Fortunately, the state of Michigan and the Department of Natural Resources have teamed up to make state parks and recreation more accessible for people with disabilities.
With recent projects such as the accessible kayak launch at Interlochen State Park, it’s easy to see how the state of Michigan and the DNR are working together to provide the best memories for all families while also protecting Michigan’s natural beauty.
“It’s always a tricky balance of preserving our natural resources and providing accessible options … some of those can be as simple as providing signage at the beginning of a nature trail telling what someone might encounter on that trail. It could be a change in elevation, whether or not it’s bumpy or rocky, what the material is like, how long the trail is so it can vary from Mobi-Mats (lightweight matting that can be placed over sand, grass, or other unstable surfaces making it accessible to wheelchairs, strollers and pedestrians with mobility issues) actually being able to carry someone down to that location to more of information on what they may encounter,” said Eric Jazdzyk, development planner at Michigan DNR, Parks and Recreation Division.

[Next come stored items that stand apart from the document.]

Mg -6.947 -3.983 -7.438
O -7.004 -6.689 -6.462
O -2.759 -7.818 -6.355
C -2.216 -6.664 -6.243
O -7.681 -5.502 -6.209
O -5.273 -3.829 -6.181
O -7.986 -2.685 -6.198
O -4.989 -7.283 -5.457
Mg -6.94 -1.334 -4.976
Mg -4.563 -5.373 -4.864
Mg -9.253 2.665 -4.916
C -4.738 -7.815 -4.119
O -8.642 -1.132 -3.764
O 0.621 -9.115 -3.735
O -1.306 -7.99 -3.74
C -0.019 -7.993 -3.731
O 0.636 -6.882 -3.72
O -6.32 -5.113 -3.724
O -1.657 -5.098 -3.706
O -8.257 -4.002 -3.72
C -6.965 -4.005 -3.728
O -3.586 -3.967 -3.706
C -2.298 -3.982 -3.711
O -6.322 -2.884 -3.737
O -3.992 -1.13 -3.743
O -5.912 0.008 -3.734
O -8.611 1.103 -3.669
O -4.039 -6.789 -3.535
Mg -6.912 -6.699 -2.475
Mg -2.389 -6.691 -2.488
Mg -4.64 -2.676 -2.497
Mg -6.902 1.295 -2.371
O -7.66 -0.335 -1.384
O -1.061 -9.344 -1.255
O -0.662 -4.232 -1.254
O -7.581 -2.541 -1.253
O -2.954 -2.459 -1.255
C -6.968 -1.406 -1.305
O -5.677 -1.362 -1.302
C -2.311 -1.341 -1.251
O -2.959 -0.229 -1.262
O -2.996 -8.237 -1.232
O -0.675 -6.467 -1.236
O -7.964 -5.368 -1.221
C -0.025 -5.354 -1.246
C -4.639 -5.339 -1.199
O -3.35 -5.341 -1.198
O -5.276 -4.214 -1.247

The DNR and state of Michigan have made it their mission to increase accessibility across the state. That also means accessibility must be at the forefront of their project planning.
“Accessibility is a key component to really everything we do as far as construction goes,” said Jazdzyk. “If we’re disturbing the earth anyways, we will quite often add accessible elements as a part of that project. For example, if we’re tearing up a campsite to put in a new pedestal, at that same time, we might make that campsite an accessible campsite. Pretty much for all of our infrastructure projects have some component of accessibility and it’s usually replacing old infrastructure that was not previously accessible.”

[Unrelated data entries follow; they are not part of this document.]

Relaxed surfaces of CsW3Te3 (P63/m)

Miller indices refer to the conventional cell with roughly a = 10.1 Å, c = 4.6 Å. A slab's termination, or an adsorbate's site, needn't be the most stable one. Unless it was free, the lattice is the bulk crystal's, which may come from another functional.

A (10-11) slab (6 Cs, 18 Te and 18 W atoms), relaxed in r2SCAN+rVV10:
42
Lattice="10.2069 0 0 5.1035 9.943 0 0 0 28.9075" pbc="T T F"
Te 12.154 4.68 8.129
W 9.673 3.699 8.857
Te 7.053 2.839 9.089
W 1.406 2.381 9.562
Cs 5.101 6.054 9.792
W 9.345 1.552 10.001
Te 8.983 6.273 10.015
Cs 10.208 9.831 10.554
Te 6.314 9.777 10.692
W 11.173 4.674 10.862
W 8.657 3.782 11.339
Te 3.256 3.186 11.675
W 10.787 2.313 12.13
Te 12.253 6.968 12.226
Te 8.168 1.317 12.666
W 9.634 5.908 12.761
Te 6.93 5.082 13.235
W 11.717 4.473 13.537
W 9.265 3.601 14.002
Cs 5.132 8.347 14.05
Te 8.981 8.451 13.99
Te 1.226 1.972 14.918
Cs 5.075 2.076 14.858
W 11.149 6.822 14.906
W 8.697 5.951 15.371
Te 3.277 5.342 15.673
W 10.78 4.515 16.146
Te 12.245 9.107 16.241
Te 8.161 3.455 16.681
W 9.626 8.111 16.777
Te 6.951 7.238 17.232
W 11.757 6.641 17.568
W 9.241 5.749 18.045
Te 3.893 0.646 18.215
Cs 10.206 0.592 18.353
Te 11.431 4.15 18.892
W 11.069 8.872 18.907
Cs 5.106 4.369 19.116
W 8.801 8.042 19.345
Te 13.36 7.584 19.818
W 10.741 6.724 20.05
Te 8.26 5.743 20.778

A (13-40) slab (10 Cs, 30 Te and 30 W atoms), relaxed in r2SCAN+rVV10:
70
Lattice="4.5528 0 0 0 36.8016 0 0 0 32.2563" pbc="T T F"
Te 1.138 1.694 8.189
Te 3.415 4.93 8.591
W 3.415 2.355 9.791
Cs 3.415 8.557 9.792
W 1.138 3.873 9.999
Te 3.415 36.46 10.745
Te 1.138 11.492 10.78
W 1.138 1.418 11.005
Te 3.415 14.722 11.172
W 3.415 4.452 11.414
Te 1.138 6.219 11.671
Cs 3.415 18.364 12.216
W 3.415 1.996 12.42
W 3.415 12.172 12.426
W 1.138 3.514 12.625
W 1.138 13.694 12.609
Cs 1.138 34.194 12.789
Te 1.138 21.3 13.106
Te 3.415 24.538 13.429
Te 3.415 9.493 13.452
W 1.138 11.262 13.646
Te 1.138 0.928 13.847
W 3.415 14.302 14.012
Te 1.138 16.078 14.211
Te 3.415 4.192 14.271
Cs 3.415 28.199 14.481
W 3.415 22.01 14.739
W 1.138 23.54 14.888
W 3.415 11.869 15.058
W 1.138 13.386 15.244
Te 1.138 31.2 15.339
Cs 1.138 7.075 15.38
Te 3.415 19.337 15.814
Te 3.415 34.504 15.777
W 1.138 21.118 15.98
W 3.415 24.177 16.277
Te 1.138 25.957 16.443
Te 1.138 10.79 16.479
Cs 3.415 1.418 16.876
Te 3.415 14.094 16.918
W 3.415 31.908 17.012
W 1.138 33.426 17.198
W 3.415 21.754 17.369
W 1.138 23.284 17.517
Cs 1.138 17.095 17.775
Te 1.138 4.301 17.986
Te 3.415 29.216 18.045
W 1.138 30.992 18.245
Te 3.415 7.565 18.41
W 3.415 34.033 18.611
Te 1.138 20.756 18.828
Te 1.138 35.802 18.804
Te 3.415 23.994 19.151
Cs 3.415 11.1 19.467
W 3.415 4.978 19.631
W 3.415 31.6 19.647
W 1.138 6.497 19.837
W 1.138 33.123 19.83
Cs 1.138 26.93 20.04
Te 3.415 2.274 20.586
W 1.138 4.04 20.843
Te 1.138 30.572 21.084
W 3.415 7.074 21.251
Te 1.138 8.834 21.511
Te 3.415 33.802 21.477
W 3.415 4.619 22.257
W 1.138 6.137 22.466
Cs 1.138 36.737 22.465
Te 1.138 3.562 23.665
Te 3.415 6.799 24.068

A (31-40) slab (10 Cs, 30 Te and 30 W atoms), relaxed in r2SCAN+rVV10:
70
Lattice="4.5528 0 0 0 36.8016 0 0 0 32.7237" pbc="T T F"
Te 1.138 34.277 8.195
Te 3.415 31.242 9.41
W 3.415 34.056 9.914
Cs 1.138 28.23 10.04
Te 3.415 0.088 10.148
W 1.138 32.64 10.504
Te 1.138 24.473 10.831
W 1.138 35.271 10.848
Te 3.415 21.452 12.035
W 3.415 32.44 12.019
W 3.415 35.072 12.363
Cs 1.138 18.446 12.476
W 3.415 24.255 12.586
Te 1.138 30.804 12.727
Te 3.415 27.109 12.87
W 1.138 33.655 12.95
Cs 3.415 2.61 12.996
Te 1.138 14.692 13.112
W 1.138 22.83 13.157
W 1.138 25.449 13.527
Te 1.138 36.479 13.463
Te 3.415 11.632 14.214
Cs 1.138 8.615 14.687
W 3.415 22.604 14.672
Te 3.415 33.428 14.715
W 3.415 14.423 14.858
W 3.415 25.228 15.046
Te 3.415 17.275 15.219
Te 1.138 4.764 15.307
Te 1.138 20.942 15.329
W 1.138 12.979 15.383
W 1.138 23.808 15.62
Cs 3.415 29.733 15.626
W 1.138 15.598 15.837
Te 1.138 26.639 16.133
Te 3.415 1.67 16.591
W 3.415 12.711 16.887
W 3.415 4.501 17.104
Cs 1.138 35.377 17.098
W 3.415 15.33 17.34
Te 3.415 7.367 17.394
Te 3.415 23.545 17.417
Te 1.138 11.033 17.505
W 1.138 3.081 17.677
W 1.138 13.886 17.865
Cs 3.415 19.694 18.036
Te 1.138 31.682 18.009
W 1.138 5.705 18.052
Te 1.138 16.677 18.51
W 3.415 2.86 19.196
Te 3.415 28.632 19.261
W 3.415 5.479 19.566
Te 3.415 13.617 19.611
Cs 1.138 25.699 19.728
W 3.415 31.455 19.774
Te 1.138 1.2 19.854
Te 3.415 34.306 19.997
W 1.138 4.054 20.137
Cs 3.415 9.863 20.248
W 1.138 30.039 20.361
Te 1.138 6.856 20.689
W 1.138 32.671 20.705
Te 3.415 3.836 21.892
W 3.415 29.84 21.876
W 3.415 32.47 22.22
Te 1.138 28.221 22.575
Cs 3.415 0.079 22.684
W 1.138 31.055 22.809
Te 1.138 33.869 23.314
Te 3.415 30.834 24.529

A (12-30) slab (8 Cs, 24 Te and 24 W atoms), relaxed in r2SCAN+rVV10:
56
Lattice="4.5528 0 0 0 27.005 0 0 0 32.6865" pbc="T T F"
Te 1.138 1.018 8.213
Te 3.415 4.207 8.881
W 3.415 1.544 9.864
W 1.138 3.039 10.198
Cs 3.415 7.71 10.373
Te 3.415 25.783 10.591
W 1.138 0.509 10.997
Te 1.138 10.551 11.611
W 3.415 3.498 11.656
Te 1.138 5.237 12.061
Te 3.415 13.736 12.275
Cs 1.138 23.366 12.439
W 3.415 0.967 12.454
W 1.138 2.463 12.785
W 3.415 11.087 13.311
W 1.138 12.59 13.621
Cs 3.415 17.259 13.646
Te 1.138 26.791 13.789
Te 3.415 8.332 14.104
W 1.138 10.078 14.449
Te 3.415 3.001 14.481
Te 1.138 20.17 14.738
W 3.415 13.076 15.07
Te 1.138 14.83 15.417
Te 3.415 23.421 15.452
Cs 1.138 5.767 15.836
W 3.415 10.563 15.907
W 1.138 12.059 16.22
W 3.415 20.732 16.466
W 1.138 22.229 16.779
Cs 3.415 0.02 16.85
Te 1.138 9.371 17.234
Te 3.415 17.962 17.27
W 1.138 19.715 17.616
Te 3.415 12.622 17.948
Te 1.138 2.786 18.206
W 3.415 22.714 18.238
Te 1.138 24.46 18.582
Te 3.415 6 18.897
Cs 1.138 15.533 19.04
W 3.415 20.202 19.066
W 1.138 21.704 19.376
W 3.415 3.324 19.902
W 1.138 4.82 20.232
Cs 3.415 9.426 20.248
Te 1.138 19.056 20.412
Te 3.415 0.55 20.626
W 1.138 2.288 21.031
Te 3.415 22.241 21.075
W 3.415 5.278 21.69
Te 1.138 7.009 22.096
Cs 1.138 25.082 22.313
W 3.415 2.747 22.488
W 1.138 4.243 22.822
Te 1.138 1.579 23.805
Te 3.415 4.769 24.474

A (21-30) slab (8 Cs, 24 Te and 24 W atoms), relaxed in r2SCAN+rVV10:
56
Lattice="4.5528 0 0 0 27.005 0 0 0 33.0049" pbc="T T F"
Te 1.138 25.176 8.222
Te 3.415 22.248 9.672
Te 3.415 0.929 9.961
W 3.415 25.092 9.954
Cs 1.138 19.306 10.534
W 1.138 23.728 10.654
W 1.138 26.377 10.788
Te 1.138 15.616 11.63
W 3.415 23.647 12.179
W 3.415 26.298 12.314
Cs 3.415 3.657 12.597
Te 1.138 22.074 13.016
W 1.138 24.933 13.011
Te 3.415 12.7 13.075
Te 1.138 0.782 13.301
W 3.415 15.541 13.397
Te 3.415 18.409 13.446
Cs 1.138 9.761 13.813
W 1.138 14.168 14.082
W 1.138 16.809 14.238
Te 1.138 5.987 14.736
Te 3.415 24.849 14.788
W 3.415 14.067 15.61
W 3.415 16.713 15.769
Cs 3.415 21.246 15.992
Te 3.415 3.012 16.265
Te 1.138 12.466 16.405
W 3.415 5.873 16.548
W 1.138 15.345 16.457
Te 3.415 8.752 16.6
Te 1.138 18.206 16.74
Cs 1.138 26.977 17.013
W 1.138 4.505 17.236
W 1.138 7.151 17.395
Te 1.138 23.375 18.217
Te 3.415 15.231 18.269
W 3.415 4.41 18.767
W 3.415 7.05 18.923
Cs 3.415 11.457 19.192
Te 1.138 2.809 19.559
W 1.138 5.677 19.608
Te 3.415 20.437 19.704
Te 1.138 8.518 19.93
W 3.415 23.29 19.994
Te 3.415 26.149 19.989
Cs 1.138 17.561 20.408
W 1.138 21.925 20.691
W 1.138 24.576 20.826
Te 3.415 5.602 21.375
W 3.415 21.846 22.217
W 3.415 24.495 22.351
Cs 3.415 1.912 22.471
Te 1.138 20.289 23.044
W 1.138 23.131 23.051
Te 1.138 25.975 23.333
Te 3.415 23.047 24.782

A (20-21) slab (8 Cs, 24 Te and 24 W atoms), relaxed in r2SCAN+rVV10:
56
Lattice="10.2069 0 0 5.1035 12.6904 0 0 0 31.2538" pbc="T T F"
Te 12.144 8.932 8.213
W 9.671 8.233 9.222
Cs 5.092 10.622 9.411
Te 8.983 11.048 9.529
Te 7.061 7.453 9.703
W 11.618 7.203 10.301
W 11.168 9.778 10.813
W 9.351 6.544 10.981
Te 12.219 12.397 11.382
W 8.655 9.07 11.55
Cs 5.101 5.179 12.038
Te 13.464 8.63 12.063
Te 11.437 5.149 12.181
W 9.622 11.544 12.241
Te 3.856 1.631 12.62
Cs 10.216 1.553 12.679
W 10.792 7.934 12.757
Te 6.917 10.896 12.958
W 11.716 10.436 13.42
Te 8.175 7.154 13.59
W 6.038 0.39 13.974
W 9.27 9.743 14.144
Te 7.126 3.004 14.511
W 8.687 12.389 14.705
Te 13.484 11.938 15.164
W 4.522 2.164 15.371
Cs 5.079 8.564 15.415
Te 11.449 8.491 15.52
Te 3.862 4.952 15.734
Cs 10.231 4.879 15.839
W 10.788 11.279 15.883
Te 1.827 1.505 16.09
W 6.624 1.054 16.549
Te 8.185 10.439 16.743
W 6.04 3.7 17.11
W 4.169 0.363 17.28
Te 7.135 6.289 17.664
W 3.594 3.007 17.834
Te 8.394 2.547 18.296
W 4.519 5.509 18.496
Te 11.455 11.812 18.634
Cs 5.095 11.89 18.575
W 5.689 1.899 19.012
Te 3.874 8.294 19.073
Te 12.054 4.813 19.19
Cs 10.21 8.264 19.216
W 6.656 4.373 19.704
Te 3.092 1.046 19.872
W 5.96 6.899 20.273
W 4.143 3.665 20.441
W 3.693 6.24 20.953
Te 8.249 5.99 21.551
Te 6.328 2.395 21.724
Cs 10.218 2.821 21.843
W 5.64 5.21 22.032
Te 3.167 4.511 23.041

A (30-31) slab (10 Cs, 30 Te and 30 W atoms), relaxed in r2SCAN+rVV10:
70
Lattice="10.2069 0 0 5.1035 16.2692 0 0 0 31.9278" pbc="T T F"
Te 12.13 13.639 8.241
Cs 5.085 15.502 9.104
Te 8.967 15.968 9.139
W 9.662 13.144 9.371
Te 7.055 12.461 9.997
W 11.614 12.341 10.624
W 11.157 14.962 10.633
Te 7.106 1.375 10.69
W 9.346 11.82 11.422
W 8.648 14.404 11.496
Te 3.862 3.518 11.557
W 4.506 0.708 11.706
Cs 10.21 3.387 11.676
Te 13.459 14.081 12.082
Te 1.802 0.193 12.535
Cs 5.096 10.704 12.746
Te 11.437 10.684 12.864
W 10.789 13.523 12.893
W 6.031 2.535 13.106
Te 7.094 5.218 13.133
W 11.71 16.111 13.067
Te 8.176 12.917 13.871
W 9.267 15.566 13.916
W 3.576 1.992 13.96
Te 3.844 7.332 13.997
Cs 10.21 7.301 14.103
W 4.511 4.539 14.152
Te 8.377 1.642 14.494
Te 1.813 4.033 14.995
W 5.684 1.125 15.324
Cs 5.076 14.641 15.399
W 6.622 3.675 15.509
Te 11.451 14.595 15.501
W 6.035 6.374 15.561
Te 7.122 9.038 15.589
Te 3.085 0.467 16.339
W 4.172 3.132 16.367
W 3.585 5.831 16.419
Te 3.859 11.179 16.426
Cs 10.234 11.134 16.529
W 4.523 8.38 16.604
Te 8.394 5.472 16.933
Te 12.036 7.864 17.434
Cs 10.204 2.205 17.825
W 5.696 4.966 17.776
Te 6.362 2.174 17.931
W 6.63 7.514 17.968
W 6.043 10.208 18.012
Te 7.135 12.857 18.057
Te 3.113 4.287 18.795
W 4.176 6.97 18.822
W 3.6 9.663 18.861
W 4.521 12.252 19.034
Te 14.08 15.091 19.064
Cs 10.214 15.07 19.182
Te 8.405 9.313 19.393
Te 12.058 11.693 19.846
W 5.701 8.798 20.222
Cs 10.204 6.118 20.252
Te 6.345 5.987 20.371
W 6.663 11.37 20.432
W 5.964 13.954 20.506
Te 3.101 8.13 21.238
W 4.153 10.812 21.295
W 13.903 13.433 21.303
Te 8.255 13.314 21.931
W 5.649 12.631 22.557
Te 6.343 9.807 22.788
Cs 10.226 10.272 22.824
Te 13.387 12.136 23.687

A (11-21) slab (8 Cs, 24 Te and 24 W atoms), relaxed in r2SCAN+rVV10:
56
Lattice="11.1763 0 0 -2.8062 10.8182 0 0 0 32.6384" pbc="T T F"
Te 5.859 6.83 8.229
W 3.67 6.519 9.883
W 5.453 4.861 10.106
Cs 8.65 1.647 10.261
Te 3.939 9.282 10.761
Te 1.196 6.305 11.115
W 5.941 7.299 11.063
Te 8.057 5.43 11.286
W 3.386 4.623 11.421
Te 5.213 2.539 11.649
Te 7.838 9.407 11.592
Cs 0.401 9.956 11.896
W 3.661 7.055 12.513
W 5.627 5.215 12.766
W 5.466 9.029 13.154
W 7.388 7.225 13.4
Cs -0.497 4.191 13.773
Te 8.603 0.934 14.098
Te 3.265 4.91 14.335
W 7.8 9.744 14.463
Te -1.241 7.844 14.644
Te 3.022 8.897 14.644
W 5.167 6.989 14.808
Te 1.353 1.009 14.942
Te 7.191 4.986 15.18
Cs 5.103 1.75 15.401
W 5.571 9.511 15.877
W 7.492 7.702 16.126
W 10.151 0.657 16.512
W -1.91 9.666 16.761
Cs 1.364 6.608 17.238
Te -0.724 3.372 17.459
Te 5.114 7.349 17.697
W 1.3 1.369 17.83
Te 7.708 0.515 17.995
Te 0.638 10.28 17.994
W 7.037 9.433 18.175
Te 3.202 3.448 18.303
Te 9.041 7.424 18.541
Cs 6.964 4.168 18.865
W 10.255 1.133 19.239
W -1.806 10.148 19.484
W 0.84 3.144 19.872
W 2.806 1.304 20.125
Cs 3.26 9.22 20.742
Te 1.254 5.82 20.99
Te 6.999 9.77 21.047
W 3.081 3.735 21.217
Te 9.586 2.928 21.352
Te 5.271 2.053 21.523
W 0.526 1.059 21.576
Te -0.278 9.895 21.877
Cs 8.993 6.712 22.378
W 1.014 3.498 22.532
W 2.796 1.839 22.756
Te 0.608 1.528 24.409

Maia Turek, resource development specialist at DNR Parks and Recreation agreed, adding, “I think a lot of times now we think of accessibility not in terms of “and oh by the way, add a ramp” after the fact. It’s not about that, it’s about really designing and expecting that from any project. We’re really focused on designing for accessibility.”

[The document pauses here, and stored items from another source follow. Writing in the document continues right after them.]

Relaxed surfaces of IrBeB3 (Pmn21)

Miller indices refer to the conventional cell with roughly a = 3.8 Å, b = 5.5 Å, c = 4.0 Å. A slab's termination, or an adsorbate's site, needn't be the most stable one. Unless it was free, the lattice is the bulk crystal's, which may come from another functional.

A (010) slab (18 B, 6 Be and 6 Ir atoms), relaxed in PBEsol:
30
Lattice="3.8122 0 0 0 3.9235 0 0 0 29.6514" pbc="T T F"
Be 0 2.895 7.181
B 0 1.098 7.587
Ir 1.906 1.967 8.138
B 0.949 3.911 8.569
B 2.864 3.911 8.569
B 0.971 1.993 10.104
B 2.841 1.993 10.104
Ir 0 0.042 10.629
B 1.906 2.867 11.356
Be 1.906 0.935 11.538
Be 0 2.898 12.632
B 0 0.908 12.827
Ir 1.906 2.008 13.545
B 0.925 0.021 14.097
B 2.887 0.021 14.097
B 0.981 1.983 15.554
B 2.831 1.983 15.554
Ir 0 0.046 16.106
B 1.906 2.87 16.824
Be 1.906 0.937 17.019
Be 0 2.897 18.113
B 0 0.905 18.295
Ir 1.906 2.004 19.022
B 0.935 0.031 19.548
B 2.877 0.031 19.548
B 0.957 1.949 21.083
B 2.855 1.949 21.083
Ir 0 0.005 21.514
B 1.906 3.059 22.065
Be 1.906 0.934 22.471

A (101) slab (24 B, 8 Be and 8 Ir atoms), relaxed in PBEsol with the first 16 atoms held:
40
Lattice="5.4705 0 0 0 5.4737 0 0 0 25.2565" pbc="T T F"
Ir 0.116 1.457 10.642
Ir 2.852 4.017 10.642
B 3.469 0.735 11.242
B 0.734 4.739 11.242
B 2.189 2.008 11.288
B 4.925 3.466 11.288
Be 4.896 0.545 12.628
Be 2.161 4.929 12.628
B 0.821 2.008 12.696
B 3.557 3.466 12.696
Ir 2.93 1.457 13.376
Ir 0.195 4.017 13.376
B 0.813 0.735 13.976
B 5.003 2.008 14.022
B 2.268 3.466 14.022
B 3.548 4.739 13.976
Be 4.622 0.375 7.252
B 1.074 2.301 7.642
B 3.772 3.255 7.675
Ir 2.876 1.432 8.001
Ir 0.131 4.066 7.999
B 0.76 0.714 8.247
B 2.184 3.55 8.312
B 3.389 4.798 8.332
B 4.965 1.968 8.383
Be 2.013 0.469 9.872
Be 4.754 4.97 9.899
B 3.519 2.014 10.019
B 0.791 3.469 10.024
Be 2.283 0.566 15.306
B 3.677 2.02 15.437
Be 4.945 4.89 15.404
B 0.893 3.442 15.477
Ir 0.284 1.394 16.119
Ir 2.958 4.026 16.109
B 0.962 4.793 16.549
B 4.874 3.259 16.55
B 3.701 0.716 16.669
B 2.381 1.999 16.69
Be 2.069 0.374 17.547

A (120) slab (30 B, 10 Be and 10 Ir atoms), relaxed in PBEsol:
50
Lattice="3.9235 0 0 0 9.3857 0 0 0 24.4304" pbc="T T F"
B 3.861 0.308 7.515
Ir 1.981 8.551 7.461
B 1.974 2.924 7.64
Be 0.936 4.566 7.594
Be 2.966 6.219 7.574
B 2.903 4.268 7.764
B 1.083 6.652 7.945
B 2.013 1.191 8.154
Ir 0.044 2.302 8.247
B 0.011 8.003 8.179
B 0.005 6.606 9.373
B 1.985 9.049 9.517
Ir 1.996 5.51 9.575
B 2.853 1.134 9.908
Be 2.901 3.439 9.886
Be 0.946 1.244 10.049
B 0.93 3.553 10.045
B 0.018 5.038 10.539
Ir 0.047 8.55 10.463
B 1.987 7.433 10.62
B 0.02 3.515 11.6
Ir 2.01 2.395 11.715
B 1.981 5.917 11.716
Be 2.891 0.305 12.102
B 0.905 0.428 12.246
B 2.867 7.41 12.185
Be 0.929 7.532 12.328
B 0.019 1.921 12.714
Ir 0.048 5.442 12.716
B 1.982 4.322 12.83
B 0.025 0.405 13.81
B 1.98 2.799 13.891
Ir 2.009 8.673 13.967
B 2.892 4.285 14.385
Be 2.908 6.593 14.381
Be 0.939 4.398 14.544
B 0.891 6.704 14.522
Ir 0.034 2.327 14.855
B 0.023 8.174 14.914
B 1.966 1.232 15.057
Ir 2.006 5.535 16.183
B 0.052 6.646 16.276
B 1.973 9.22 16.252
B 3.045 1.186 16.486
B 0.941 3.569 16.667
Be 2.898 3.271 16.837
B 0.013 4.914 16.791
Be 1.004 1.618 16.856
B 1.899 7.529 16.915
Ir 0.019 8.672 16.969

A (120) slab (30 B, 10 Be and 10 Ir atoms), relaxed in PBEsol:
50
Lattice="3.9235 0 0 0 9.3857 0 0 0 24.4304" pbc="T T F"
B 0.038 0.291 7.523
Ir 2 8.55 7.471
B 1.964 2.907 7.619
Be 0.923 4.545 7.615
Be 2.983 6.214 7.578
B 2.894 4.257 7.767
B 1.099 6.655 7.953
B 1.976 1.19 8.163
B 0.026 7.992 8.152
Ir 0.026 2.305 8.251
B 0.005 6.606 9.377
B 1.984 9.05 9.523
Ir 1.994 5.509 9.573
B 2.843 1.139 9.905
Be 2.892 3.439 9.889
Be 0.937 1.245 10.049
B 0.921 3.55 10.043
B 0.016 5.038 10.54
Ir 0.045 8.55 10.463
B 1.984 7.434 10.621
B 0.013 3.517 11.601
Ir 2.002 2.396 11.714
B 1.974 5.914 11.715
Be 2.886 0.307 12.101
B 0.9 0.43 12.244
B 2.861 7.407 12.186
Be 0.924 7.531 12.33
B 0.012 1.923 12.715
Ir 0.04 5.441 12.716
B 1.975 4.32 12.83
B 0.022 0.404 13.809
B 1.977 2.799 13.891
Ir 2.007 8.673 13.968
B 2.883 4.287 14.388
Be 2.899 6.592 14.382
Be 0.93 4.398 14.542
B 0.882 6.698 14.525
Ir 0.033 2.328 14.858
B 0.023 8.173 14.907
B 1.967 1.232 15.053
Ir 1.988 5.533 16.179
B 0.014 6.648 16.268
B 1.988 9.231 16.278
B 3.06 1.182 16.477
B 0.933 3.58 16.664
Be 2.885 3.292 16.815
B 0.002 4.931 16.811
Be 1.021 1.623 16.852
B 1.999 7.546 16.908
Ir 0.038 8.673 16.96

A (100) slab (36 B, 12 Be and 12 Ir atoms), relaxed in PBEsol:
60
Lattice="3.9235 0 0 0 10.9475 0 0 0 25.8137" pbc="T T F"
B 2.008 10.397 7.884
Be 3.077 0.942 7.968
Be 2.02 5.773 8.027
B 2.914 7.593 8.046
B 0.042 6.269 8.065
B 1.124 7.588 8.061
Ir 0 4.158 8.234
Ir 0.038 9.676 8.182
B 1.016 0.721 8.268
B 0.275 2.133 8.946
B 2.041 8.827 8.893
B 1.946 3.468 9.044
Ir 2.158 1.47 10.047
B 2.887 4.756 10.025
Be 0.956 4.985 10.071
Ir 2.113 6.92 10.111
B 2.973 10.25 10.145
Be 1.06 10.432 10.124
B 2.058 3.487 10.922
B 2.08 8.973 10.908
B 0.17 2.023 10.985
B 0.164 7.48 11.071
Ir 0.145 4.012 11.944
Be 3.039 0.568 11.953
B 1.036 0.752 11.962
Be 3.019 6.018 11.987
B 1.033 6.206 11.985
Ir 0.162 9.491 11.967
B 0.142 2.014 12.878
B 2.094 3.467 12.91
B 0.132 7.48 12.904
B 2.104 8.934 12.935
Ir 2.124 1.457 13.846
B 2.995 4.741 13.829
Be 1.057 4.929 13.827
Ir 2.106 6.936 13.869
B 2.998 10.195 13.852
Be 1.077 10.38 13.861
B 2.125 3.468 14.742
B 2.132 8.924 14.829
B 0.118 1.974 14.905
B 0.096 7.46 14.892
Be 3.021 0.516 15.689
B 1.011 0.698 15.669
Ir 0.151 4.028 15.703
Be 2.918 5.963 15.742
B 0.925 6.192 15.789
Ir 0.196 9.477 15.767
B 3.907 7.48 16.77
B 0.08 2.12 16.921
B 2.237 8.814 16.868
B 2.978 10.226 17.546
Ir 2 1.271 17.632
Ir 1.962 6.79 17.579
B 2.004 4.678 17.749
B 0.952 3.354 17.767
B 3.086 3.36 17.753
Be 0.058 5.174 17.787
Be 1.116 10.005 17.846
B 0.046 0.551 17.93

Their efforts also affect the activities and recreation at each park. “In addition to the infrastructure changes we also have amenities that we add, for example Mobi-Mats and things that will allow people with mobility challenges to be able to access a beach more easily… In some of our parks we actually have wheelchairs that can be checked out, there’s no charge for them, but…they have the tires that float over the sand a lot better,” Turek said.
It’s important to the DNR to go beyond the minimum to integrate accessibility options so all families can enjoy making memories together at Michigan State Parks. “A lot of what we’ve talked about is working to preserve that visitor experience so that way it’s not just making sure that there’s something available, it’s making sure that a family can have a more seamless experience recreating,” Turek said. “If you have a Mobi-Mat or a beach chair, that means the entire family can get out and experience that beach together and that changes the memories that that family gets to make while they’re out enjoying Michigan’s natural resources. That’s a core part of being a family-making memories together.”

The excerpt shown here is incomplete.